Reviews

Uncle Vanya/Three Sisters (Wyndham's Theatre)

An attractive but uneven pairing of these two Chekhov plays in the Mossovet State Academic Theatre’s Russian language productions

Catherine Love

Catherine Love

| London | London's West End |

25 April 2014

Yulia Vysotskaya, Larisa Kuznetsova and Galina Bob in Three Sisters
Yulia Vysotskaya, Larisa Kuznetsova and Galina Bob in Three Sisters

There has been no shortage of Chekhov plays in the capital in recent years, but this brief visit by the Mossovet State Academic Theatre is a rare opportunity to see two of the playwright’s most famous works performed side by side in their original Russian. There are obvious and occasionally illuminating links to be traced between Uncle Vanya and Three Sisters: the preoccupation with work, the aimless philosophising, the dull onwards march of life. Here, those resonances are drawn out, but never developed much beyond mere observation.

Director Andrei Konchalovsky sees Chekhov’s pair of dramas through the past, darkly. The plays are firmly set in the time of their writing, samovars and all, but overlaid with striking glimpses of the future to which the characters so often cast their minds. Throughout the lengthy, labour-intensive scene changes of Uncle Vanya, projected clips of a traffic-clogged modern street present the polluted end-point of the destruction that Astrov sees ravaging Russia’s forests, while in Three Sisters we get a hint of the violence that history has in store for the nation. Hints, however, these remain, failing to coalesce into a fully cohesive interpretation.

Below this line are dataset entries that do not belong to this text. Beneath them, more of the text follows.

Estimates, from a fitted model

# ML-estimated Debye temperature θ_D [K]; ML-estimated formation enthalpy [eV/atom]; ML-estimated mean atomic volume [Å³]; ML-estimated bulk modulus B [GPa]; ML-estimated thermal conductivity [W/(m K)]
La0.9Ce0.1 | 136 -0.05 37 26.5 8
LuAsRuO | 310 -1.91 15.6 144 7.3
Sn0.94Si0.06 | 203 -0.01 29 49.8 29
CeNiSi | 265 -0.76 19.3 91 4.4
Co0.93Te1.8S0.2 | 275 -0.28 21 83 6.9
ZrAu2Al | 165 -0.65 17.4 147 20
Nb4.6746V0.0954Te4 | 253 -0.45 22 82 3.5
LuNbTi | 222 -0.04 21 86 15
Rb2SiAs2 | 167 -0.54 32 19.9 1.4
Ta1.85Mo2.15 | 338 -0.19 16.6 231 110
IrCu2Bi2 | 169 0.01 19.5 82 12
YbScGa6 | 269 -0.52 18.0 77 38
Mo0.83W0.17C (P-6m2) | 759 -0.23 10.3 370 90
Ba0.23Sr0.77Pb3 | 133 -0.43 32 36.4 14
Mn2.6068V0.0532Rh5B2 | 358 -0.42 12.2 214 14
SrNiGe3 | 321 -0.48 19.1 77 29
ZrNi2Pt | 374 -0.72 14.0 199 15
Mn2SnSb | 241 -0.15 20 49.8 6.9
Ca0.01Sr0.99Ru2As2 (I4/mmm) | 266 -0.69 19.4 68 16
Li2Fe3As3 | 301 -0.41 14.9 63 4.2
YCr6Sn6 (P6/mmm) | 344 -0.13 18.4 85 3.0
Zn2Sb2S7 | 226 -0.42 23 25.5 1.3
La2SrO4 | 364 -3.52 16.7 91 1.9
YbGa2Ni5 | 314 -0.46 13.1 149 19
RbZrAgTe3 | 145 -0.91 32 26.6 0.53
KBi | 127 -0.44 39 16.6 4.2
Ca2Cu6N5 | 338 -0.12 12.4 102 10
NaAs7 | 201 -0.08 25 24.6 1.8
MnAlCoNiS | 371 -0.58 13.2 121 5.0
N3Cl4Sb4 | 195 -0.39 23 26.0 1.6
KAgTiTe3 (Pnma) | 150 -0.75 29 27.2 0.45
Nb0.99Rh0.01 | 269 -0.04 18.1 174 43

Konchalovsky is more skilled with images than he is with concepts, his painterly approach to direction producing beautiful, fleeting tableaux. Pages flutter through the air in Vanya’s office; the three sisters, arrayed in ghostly white, sway hauntingly on a swing; snow drifts to the ground in the dim half-light. The stage is often elegantly arranged, but to little purpose or effect. And the projections that are used throughout, while interesting in theory, too often feel tentative and tacked on.

The performances of the Russian ensemble, though individually impressive in some cases, display the same unevenness as the aesthetic. At times, the frenetic background action is clownish, highlighting the more ridiculous aspects of these characters’ static, stagnating lives. We also get a comically overblown Vanya (Pavel Derevyanko), complete with red nose, and an unusually buffoonish, pompous Vershinin (Alexander Domogarov). At the other end of the scale, Yulia Vysotskaya is quietly devastating in both shows, as a girlishly infatuated but eventually worn down Sonya, and then a suitably volatile Masha.

But while a balance of tragedy and comedy is welcome when tackling Chekhov, Konchalovsky’s productions have a habit of seeming undecided, with the mood sometimes veering jerkily between the two extremes or opting for easy laughs. Perhaps the confusion of the whole has something to say about the pointlessness that each of Chekhov’s characters discovers in their lives, but it can make for frustrating viewing – particularly after six long hours.

Konchalovsky is at his best when conveying the hollowness of these characters’ experiences and their painful inability to listen to one another. There is something a little heartbreaking about the way in which words tumble into a void of indifference, each individual insulated from those around them. The director’s attempts to knit Uncle Vanya and Three Sisters into a joint meditation on life, time and mortality, however, fall flat. Like the unexplained, white-clad spectre who wanders through the action at odd intervals, these two productions are attractive but ultimately a little directionless.

Uncle Vanya and Three Sister are playing in rep at the Wyndham's Theatre until 3 May.